Considering at the time this was set, most people were working at age 20. So by age 50, you retire with a full pension. I think thats pretty reasonable.You know many private sector employees who can retire with a ...say...30 Thousand dollar yearly pay package ?
Unreasonable? Sure...since most people don't get these "real jobs" at age 20.
Most 20 year-olds are still working high turnover positions, walmart, mcdonalds, etc. Trying to figure out what to "do with their life".
The few, rare ones that get into a public sector job that young (outside of recruited positions like police, military) would probably have a friend or family member who help them "in".
so let's assume that they average starting age for people in a public sector job is 25.
30 years puts them at 55 for retirement.
In today's society, a majority of people are working to age 70...so that gives someone age 55 another 15 years worth of service, tax paying, experience to offer somewhere.
Is it a problem for them to go find that job in a private sector position?
Or move to a new public-sector position?
I would say "no". That company/sector is benefiting from the years of experience and training ALREADY done.
And ANY company management will tell you that the most expensive part of their business is training new personnel.
It's the reason RCMP, police services, military, etc. REQUIRE a minimum term of service after training completion. It's the reason companies which offer tuition reimbursement or free tuition REQUIRE terms of service or a full payback of tuition payments.
Even training a new administrative assistant takes a few MONTHS of OTJ before they are typically competent enough to run things smoothly.
So if someone puts in their 30 years, and decides they want to go for a "2nd career"...then by all means...no problem. Even if that career is in the same field...because the savings to wherever they go is worth the other costs involved.
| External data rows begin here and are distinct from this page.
Approximate values from a learned model for possibly hypothetical materials (not calculations):

copper germanate (311̄) surface (P2/m), from the bulk band edges by ML-r²SCAN+U -> VBM depth below vacuum 7.10 eV
Ir1 Ni5 (211) surface (F4̄3m) by ML-DFT-r2SCAN -> surface energy per unit area 2.44 J/m2
Fe1 Ga4 Ru9 Sn2 Ti2 (Pnma) by ML-DFT-r2SCAN -> heat of formation -0.42 eV per atom
La2 O2 Se1 Te2 Zn2 (I4̄m2) by ML-DFT-HSE06 -> high-frequency dielectric constant 6.73
ZrC(100) contact to 1L-PdS₂ by ML-r²SCAN+rVV10 with HSE06 band edges (remark: this method failed a lab check) -> electron injection barrier 0.53 eV
aluminum orthovanadate (I4̄), Mg_Al by ML-r²SCAN with HSE06 band edges (remark: further charges may be stable) -> transition level ε(0/-1) measured from the VBM 1.75 eV
As3 Ge3 Mg5 P7 (110) surface (Cmc2₁), from the bulk band edges by ML-DFT-r2SCAN -> VBM depth below vacuum 4.99 eV
La4Mg4AgAs8Au3 (P-1) by ML-DFT-HSE06 -> high-frequency dielectric constant 13.8
Ge1 Na2 P2 Sn1 (P3m1) by ML-DFT-HSE06 -> predicted bandgap energy 0.96 eV
Ga1 I7 Se1 (Pc) by ML-HSEsol -> static relative permittivity 9.2
TiSe₂ contact to 1L-PdSe₂ by ML-r²SCAN+rVV10 -> unrelaxed W_sep 0.28 J/m2
Sc₁₈.₆Zr₁₇.₉O₆₃.₆ glass by ML-r²SCAN with HSE06's shift (remark: a learned potential made the glass; this method failed a lab check) -> predicted optical band gap (Tauc) 5.20 eV
interface between SiIr₃ and Si(110) by ML-r²SCAN with HSE06 band edges (remark: this method failed a lab check) -> electron injection barrier 0.68 eV
Ba1 In1 Rh2 (011̄5) surface (R3̄m) by ML-DFT-r2SCAN -> work function 3.10 eV
B2 Lu1 Na3 O6 (P2₁/c) by ML-DFT-r2SCAN (remark: without LO-TO splitting) -> highest-frequency Γ mode without LO–TO splitting 1355 cm⁻¹
KTaO₃/BaZrₓSn₁₋ₓO₃ (x = 0.75) heterojunction, coherently strained to (001)-oriented LaInO₃ by an ML model of a dielectric-dependent hybrid + SOC (remark: this method failed a lab check) -> E_c(BaZr₀.₇₅Sn₀.₂₅O₃) - E_c(KTaO₃) 1.91 eV
Fe3Ni4Ge (I4/mmm), (114) surface by an ML model of the study of adsorption in HSE06 (starting from r²SCAN's structures) -> OH adsorption energy (HSE06) -0.56 eV
interface between LaNi and ZrO₂ by ML-DFT-r2SCAN (remark: a learned potential made the glass) -> rigid work of separation 3.38 J/m2
Cu1 Ir1 Te4 (C2/m) by ML-r²SCAN+rVV10 -> heat of formation -0.18 eV per atom
SrY2O2(OH)4 (C2/c) by ML-DFT-HSE06 -> predicted bandgap energy 5.80 eV
Bi1 La2 Ni1 O6 (P1̄) by ML-r²SCAN+U -> compression modulus 140 GPa
Ge1 Os4 Sn1 Ti2 (201) surface (P4/mmm) by ML-DFT-r2SCAN -> work function 4.28 eV
beryllium arsenide (111) surface (Ia3̄) by ML-DFT-r2SCAN -> VBM depth below vacuum 4.67 eV
AlTa4S8 (P63/mmc) by ML-DFT-HSE06 -> predicted bandgap energy 0.00 eV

Now...despite all that...there will ALWAYS be those who will abuse the system. And even if you change the system to try and catch them...all you will really do is hurt many of those who are trying to do things right, and get by reasonably well to provide for their families. And those who want to abuse the system will find another way to do it...and most likely to abuse it even worse to make up for what they perceive as a "loss" to them.